The Frozen Autumn: The Fellow Traveler (2017).

Are you into synthpop? Have you been sad since Wolfsheim stopped releasing music? Do you believe in heaven above, do you believe in love?

Do yourself a favor and check out The Frozen Autumn’s November 2017 release The Fellow Traveler.

Synthpop is in an odd space right now. Anyone can go on Amazon and drop fifty bucks on an instrument that would have made Gary Numan shit himself in 1979 so there is a lot of thready, dull, self-consciously ironic music being made on keyboards these days.

And that it not at all the kind of music you’ll find on The Fellow Traveler. Band founder Diego Merletto has been making pleasantly sad beeping noises since the 80s as part of the original coldwave scene, so it only makes sense that his music would stand out as one of the better gems of the synthpop revival happening now. As of 2018 Merletto has been collaborating with Froxeanne (who provides the other set of vocals and keys on this album) for 20 years and their experience shows.

The Fellow Traveler is delectably layered, with a thick sound that envelopes you as you listen. The Frozen Autumn have no time for single track nonsense or compression loss, they put their minds to producing complicated landscapes of harmony and the effort is obvious and admirable.

While the songs are energetic and uniformly danceable they’re never frenetic or hyper. Instead of building speed the songs build to crescendos, either vocal or instrumental, that bring you up but never let you crash.

The sound is everything you would expect from the best coldwave/darkwave: echoey vocals, minor keys, synth strings like crazy, and a pervasive sense of mournful longing.

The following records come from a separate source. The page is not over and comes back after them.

Relaxed surfaces of MoOs8Ir (Amm2)

Miller indices refer to the conventional cell with roughly a = 4.3 Å, b = 13.7 Å, c = 4.8 Å. A slab's termination, or an adsorbate's site, needn't be the most stable one. Unless it was free, the lattice is the bulk crystal's, which may come from another functional.

A (100) slab (3 Ir, 3 Mo and 24 Os atoms), relaxed in r2SCAN with the first 10 atoms held:
30
Lattice="4.7486 0 0 2.3743 6.8754 0 0 0 25.4216" pbc="T T F"
Ir 3.146 0 11.627
Os 0.8 1.402 11.627
Os 3.163 2.73 11.627
Os 5.537 4.145 11.627
Os 3.175 5.473 11.627
Mo 0.008 0 13.795
Os 2.384 1.386 13.795
Os 4.738 2.779 13.795
Os 2.364 4.097 13.795
Os 4.758 5.489 13.795
Ir 3.169 0 7.332
Os 0.788 1.387 7.386
Os 3.171 2.728 7.398
Os 5.545 4.147 7.398
Os 3.162 5.488 7.386
Mo 0.009 0 9.451
Os 2.386 1.375 9.451
Os 4.738 2.772 9.46
Os 2.364 4.103 9.46
Os 4.76 5.5 9.451
Ir 3.152 0 15.976
Os 0.791 1.389 15.97
Os 3.166 2.739 15.957
Os 5.541 4.136 15.957
Os 3.165 5.486 15.97
Os 2.367 1.43 18.049
Os 4.751 2.807 18.047
Os 2.376 4.068 18.047
Os 4.741 5.445 18.049
Mo 0.009 0 18.064

A (051) slab (5 Ir, 5 Mo and 40 Os atoms), relaxed in r2SCAN with the first 20 atoms held:
50
Lattice="4.3366 0 0 0 13.7188 0 0 0 24.9313" pbc="T T F"
Os 0 2.759 10.497
Mo 0 5.508 10.486
Os 0 8.258 10.477
Os 0 10.993 10.453
Os 0 13.709 10.502
Os 2.168 11.005 12.05
Os 2.168 2.76 12.05
Os 2.168 5.49 12.097
Ir 2.168 8.223 12.059
Os 2.168 13.715 12.085
Os 0 1.384 12.832
Os 0 4.099 12.882
Os 0 6.869 12.877
Mo 0 9.617 12.866
Os 0 12.367 12.857
Os 2.168 1.395 14.43
Os 2.168 6.869 14.43
Ir 2.168 12.332 14.439
Os 2.168 4.106 14.465
Os 2.168 9.599 14.477
Os 2.168 2.775 7.42
Os 2.168 8.242 7.446
Ir 2.168 13.712 7.414
Os 2.168 5.532 7.457
Os 2.168 10.984 7.479
Mo 0 1.38 8.117
Os 0 4.146 8.106
Os 0 6.851 8.086
Os 0 9.612 8.117
Os 0 12.327 8.096
Os 2.168 1.371 9.718
Ir 2.168 4.118 9.696
Os 2.168 6.894 9.689
Os 2.168 9.594 9.706
Os 2.168 12.387 9.691
Mo 0 0.013 15.243
Os 0 5.486 15.222
Os 0 8.2 15.246
Os 0 2.776 15.258
Os 0 10.981 15.252
Os 2.168 0.015 16.849
Ir 2.168 2.74 16.834
Os 2.168 5.509 16.788
Os 2.168 8.238 16.819
Os 2.168 10.982 16.797
Os 0 1.3 17.499
Mo 0 4.14 17.535
Os 0 6.91 17.496
Os 0 9.587 17.485
Os 0 12.337 17.498

A (001) slab (5 Ir, 5 Mo and 40 Os atoms), relaxed in r2SCAN with the first 20 atoms held:
50
Lattice="4.3366 0 0 0 13.7507 0 0 0 24.8878" pbc="T T F"
Ir 2.168 0 10.447
Os 2.168 2.73 10.463
Os 2.168 5.473 10.475
Os 2.168 8.278 10.475
Os 2.168 11.02 10.463
Os 0 2.779 12.039
Os 0 10.972 12.039
Mo 0 0 12.057
Os 0 5.489 12.059
Os 0 8.262 12.059
Os 2.168 1.402 12.849
Os 2.168 4.145 12.838
Ir 2.168 6.875 12.821
Os 2.168 9.606 12.838
Os 2.168 12.348 12.849
Os 0 1.386 14.433
Os 0 4.097 14.413
Mo 0 6.875 14.432
Os 0 9.654 14.413
Os 0 12.364 14.433
Mo 0 0 7.377
Os 0 2.818 7.422
Os 0 5.465 7.43
Os 0 8.286 7.43
Os 0 10.933 7.422
Ir 2.168 6.875 8.05
Os 2.168 1.389 8.117
Os 2.168 4.141 8.106
Os 2.168 9.61 8.106
Os 2.168 12.361 8.117
Os 0 1.379 9.66
Os 0 4.087 9.677
Mo 0 6.875 9.67
Os 0 9.663 9.677
Os 0 12.372 9.66
Ir 2.168 0 15.186
Os 2.168 2.742 15.215
Os 2.168 5.469 15.208
Os 2.168 8.282 15.208
Os 2.168 11.009 15.215
Mo 0 0 16.774
Os 0 2.768 16.787
Os 0 5.486 16.817
Os 0 8.265 16.817
Os 0 10.983 16.787
Os 2.168 4.153 17.448
Ir 2.168 6.875 17.432
Os 2.168 9.598 17.448
Os 2.168 1.413 17.484
Os 2.168 12.338 17.484

A (102) slab (5 Ir, 5 Mo and 40 Os atoms), relaxed in r2SCAN with the first 10 atoms held:
50
Lattice="8.4684 0 0 2.6955 8.028 0 0 0 23.2832" pbc="T T F"
Os 6.444 0.413 11.48
Os 8.721 2.051 11.48
Os 2.476 3.657 11.47
Ir 4.688 5.257 11.455
Os 6.909 6.845 11.47
Os 3.989 1.47 11.81
Mo 6.25 3.085 11.827
Os 8.501 4.714 11.81
Os 2.238 6.289 11.828
Os 4.49 7.908 11.828
Os 2.883 0.683 7.433
Os 5.109 2.296 7.42
Os 7.361 3.916 7.42
Os 9.599 5.512 7.433
Ir 3.339 7.134 7.396
Mo 4.897 4.966 7.649
Os 6.704 0.094 7.686
Os 8.941 1.703 7.686
Os 2.677 3.286 7.692
Os 7.197 6.536 7.692
Os 4.691 0.567 9.377
Ir 6.901 2.18 9.371
Os 9.133 3.762 9.377
Os 2.899 5.344 9.376
Os 5.175 6.98 9.376
Mo 8.46 0.011 9.715
Os 2.243 1.627 9.703
Os 4.464 3.211 9.696
Os 6.7 4.818 9.696
Os 8.907 6.419 9.703
Ir 8.234 0.327 13.572
Os 2.002 1.898 13.581
Os 4.227 3.5 13.575
Os 6.5 5.135 13.575
Os 8.727 6.734 13.581
Os 5.803 1.347 13.94
Os 8.04 2.955 13.94
Os 1.774 4.552 13.899
Mo 4.023 6.182 13.927
Os 6.284 7.795 13.899
Os 1.571 0.209 15.585
Os 3.804 1.817 15.591
Ir 5.983 3.456 15.593
Os 8.23 5.001 15.591
Os 10.466 6.605 15.585
Mo 7.57 1.249 15.937
Os 1.383 2.839 15.858
Os 3.576 4.442 15.882
Os 5.815 6.052 15.882
Os 8.032 7.62 15.858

The Fellow Traveler feels like something that I’ve been listening to all my life while still seeming fresh and crisp. It has been fascinating to watch oldschool synth musicians encountering the current music landscape to take advantage of new techniques with their decades of experience; if you want to get a picture of what that looks like while also having something charmingly gloomy to dance to The Fellow Traveler is well worth a listen.

My personal favorite song from the album is “Grey Metal Wings.” It’s one of the more rhythm driven songs on the record and it’s been stuck in my head since I first heard it, probably because of its compelling layering of simple, cheery melodies with sighing, wistful vocals. And you can’t be mad at a breakup song called “I Love You But I’ve Chosen Synthesizers,” which is incidentally one of the funniest jokes to come out of electronic music since Skrillex’s Grammy nominations. Of course it doesn’t hurt that the song is lovely and heartbroken and that Froxeanne is putting on a show of her range on the track, diving into sultry lows to climb back to piercing highs.

If you’re feeling nostalgic for synths but the vaporwave vibe of newer stuff doesn’t do it for you, check out The Fellow Traveler and see if it scratches your itch.


(Previously reviewed here, but Alli’s goes into much more depth.)